» WORK REQUEST
According to the abstract on subgraph contrastive learning, with which distance does FOSSIL combine a standard node-level contrastive loss?

A Fused Gromov-Wasserstein Approach to Subgraph Contrastive Learning

Amadou Siaka SANGARE; Nicolas Dunou; Jhony H. Giraldo; Fragkiskos D. Malliaros

A Fused Gromov-Wasserstein Approach to Subgraph Contrastive Learning

Amadou Siaka SANGARE, Nicolas Dunou, Jhony H. Giraldo, Fragkiskos D. Malliaros

Published: 27 Feb 2025, Last Modified: 27 Feb 2025Accepted by TMLREveryoneRevisionsBibTeXCC BY 4.0

Abstract: Self-supervised learning has become a key method for training deep learning models when labeled data is scarce or unavailable. While graph machine learning holds great promise across various domains, the design of effective pretext tasks for self-supervised graph representation learning remains challenging. Contrastive learning, a popular approach in graph self-supervised learning, leverages positive and negative pairs to compute a contrastive loss function. However, current graph contrastive learning methods often struggle to fully use structural patterns and node similarities. To address these issues, we present a new method called Fused Gromov-Wasserstein Subgraph Contrastive Learning (FOSSIL). Our method integrates node-level and subgraph-level contrastive learning, seamlessly combining a standard node-level contrastive loss with the Fused Gromov-Wasserstein distance. This combination helps our method capture both node features and graph structure together. Importantly, our approach works well with both homophilic and heterophilic graphs and can dynamically create views for generating positive and negative pairs. Through extensive experiments on benchmark graph datasets, we show that FOSSIL outperforms or achieves competitive performance compared to current state-of-the-art methods.

» SUPPLIED DATA

Simulation summary

Q: What does r2SCAN give for a pair made of a substitutional N dopant and a substitutional N dopant in c-Si (most stable geometry for each charge state)?
A: The lowest eigenvalue of the elastic dipole tensor in charge state 0 (positive for lattice expansion) is -34.7 eV, the intermediate eigenvalue of the elastic dipole tensor in charge state 0 (positive for lattice expansion) is -34.7 eV and the highest principal component of the elastic dipole tensor, P_max (charge state 0, positive for expansion of the host) is -2.3 eV.

Q: What does RPBE on rescaled r²SCAN geometries give for a freestanding (001) thin film (t = 1.7 nm) of TiSi2 [Fddd] (short axis a, long axis c, 8 layers of atoms, ordered N adsorption on the top surface only, areal density 5.1 at./nm², temperature 300 K, transport direction [1-10]) (remark: not checked against measurements; functionals differ widely on its moments)?
A: The ballistic conductance per unit width is 9.87 G₀/nm, the ballistic conductance per unit area is 0.444 ×10¹⁵ S/m², the ballistic conductance per area normalized to the bulk value is 0.724, the fraction of bulk conductivity at the same constant scattering time is 0.446 and the ballistic conductance normalized to the clean-film value in the same crystallographic direction is 0.940.

Task: estimate the PBEsol ΔSCF on r²SCAN+rVV10 geometries result for a Si atom (bonded to 3 H and N; one of 3 alike) of intact adsorbed trisilylamine on Ir(111) with one fcc-bound O atom per four top-layer Ir atoms (2×2 periodicity) (θ = 0.98 nm⁻²) (remark: not checked against measurements; at best metastable, as a reacted form is lower).
Answer: chemical shift of the silicon 2p3/2 binding energy relative to silicon bound to 3 H and N in SiH3(NSi2H6) vapour, after adding the work function that the surface has before adsorption -0.88 eV

Task: estimate the HSE06 result for Si-site Ca in 4H-SiC (4H, Si(k) site, q = -2) (remark: from a small supercell, whose images affect the defect strongly).
Answer: nearest-neighbor Ca–C distance (3 C atoms) 2.20 Å, stretching force constant between calcium and each of its 3 nearest carbon atoms 10.6 eV/Å², separation between calcium and its 4th closest neighboring carbon atom 2.24 Å and spring constant along the line from calcium to the 4th closest carbon atom 9.2 eV/Å²

Task: estimate the harmonic transition-state theory on optB88-vdW//rev-vdW-DF2 result for H–N bond cleavage in adsorbed NH on Ru(0001), leaving H* and N* (remark: the same calculation in rev-vdW-DF2 missed its lab check on barriers).
Answer: decadic logarithm of the forward rate coefficient in s⁻¹ at 200 °C 2.9, decadic logarithm of the forward rate coefficient in s⁻¹ at 300 °C 4.7, decadic logarithm of the forward rate coefficient in s⁻¹ at 400 °C 6.0 and base-10 logarithm of the per-site reverse rate constant in s⁻¹ at 300 °C and unit coverages 2.5

Q: What does PBEsol ΔSCF on r²SCAN+rVV10 geometries give for an N atom (in C10H24N3W; bonded to C and W; one of 2 alike) of the adsorbed product of the step N-H* + W(NtBu)2(NMe2)2 → N-W(NtBu)2(NMe2)* + HNMe2 on (0001) face of beta-Si3N4 bearing 6.0 NH2 and 6.0 NH species per square nanometre (θ = 0.67 nm⁻²) (remark: not checked against measurements; the product may have lower forms)?
A: The core-level N 1s binding-energy shift (relative to N bonded to C and W in gaseous W(NtBu)2(NMe2)2) is -0.98 eV.

Task: estimate the PBE0-D3(BJ)//ωB97X-D3(BJ) result for gaseous GaCl(NH2) (name: amidochlorogallium) (remark: not checked against measurements).
Answer: VIE 8.76 eV, adiabatic IP 7.47 eV, VEA 1.62 eV, adiabatic electron affinity 2.19 eV and vertical detachment energy (VDE) of the anion 2.76 eV

Q: What does HSE06-D3(BJ)//r²SCAN+rVV10 give for the etch step (*O)3Si(CH3) + HF(g) + NH3(g) → (*O)3SiF + CH4(g) + NH3(g) (HF replacing CH3, with NH3 as the proton's relay) on a-SiO2 surface at a coverage of 4.1 Si-CH3 nm⁻² (at the Si atom initially coordinated to three O at 1.61, 1.64 and 1.66 Å and one C at 1.84 Å, breaking the 1.84 Å bond, 1.45 nm² supercell) (remark: r2SCAN+rVV10 missed its lab check on barriers; a higher saddle may lie on the way; may include the release of crowding strain; one patch of a glass that a learned potential made; one site of one small amorphous model; the saddle covers only a later part of the step; the saddle covers only part of the step)?
A: The reverse barrier from the adsorbed products is 2.63 eV.

Task: estimate the r2SCAN result for Al on In's site next to interstitial H in bixbyite In2O3 [Ia-3] (charge +1, C1 symmetry, local vibrational mode: the highest of 4, mainly a stretch of O-H) (remark: rough, as the stretch pulls hard on its neighbours).
Answer: harmonic vibrational frequency 3423 cm-1, harmonic vibrational frequency of the deuterated defect (H → D) 2491 cm-1 and harmonic frequency ω with an O atom 0.98 Å away from the defect's H labeled as ¹⁸O instead of ¹⁶O 3412 cm-1

Q: What does scalar-relativistic Hartree-Fock give for an isolated neutral Al–Ag atom pair (spin-polarized (unrestricted), lowest state found) (remark: unlike r2SCAN's)?
A: The excess of α over β electrons at an interatomic distance of 0.5 Å is 2, the excess of α over β electrons at an interatomic distance of 0.7 Å is 2, the excess of α over β electrons at an interatomic distance of 1.5 Å is 2, the excess of α over β electrons at an interatomic distance of 1.6 Å is 2 and the excess of α over β electrons at an interatomic distance of 1.8 Å is 2.

Task: estimate the ωB97M-V//ωB97X-D3(BJ) result for electron-impact cracking of TeHI gas to TeI⁺ + H + 2e⁻ (remark: not checked against measurements).
Answer: thermochemical threshold E_th(0 K) 10.98 eV

Q: What does r²SCAN+rVV10 give for a freestanding (011)-oriented ZrO2 thin film 8 cation layers thick, cut from the ferroelectric orthorhombic Pca2_1 phase (polar c direction, ε_∥ = +3% (biaxial), both faces bare, their signs taken from the polarization as cut) (remark: not checked against measurements; the film left that phase as it relaxed, and what it became depends on the search)?
A: The ⟨q_Bader⟩ of cations in cation layer 7 (numbered from the surface that P points to) is 2.64 e and the ⟨q_Bader⟩ of cations in cation layer 8 (numbered from the surface that P points to) is 2.62 e.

» EXPECTED ANSWER
The Fused Gromov-Wasserstein distance.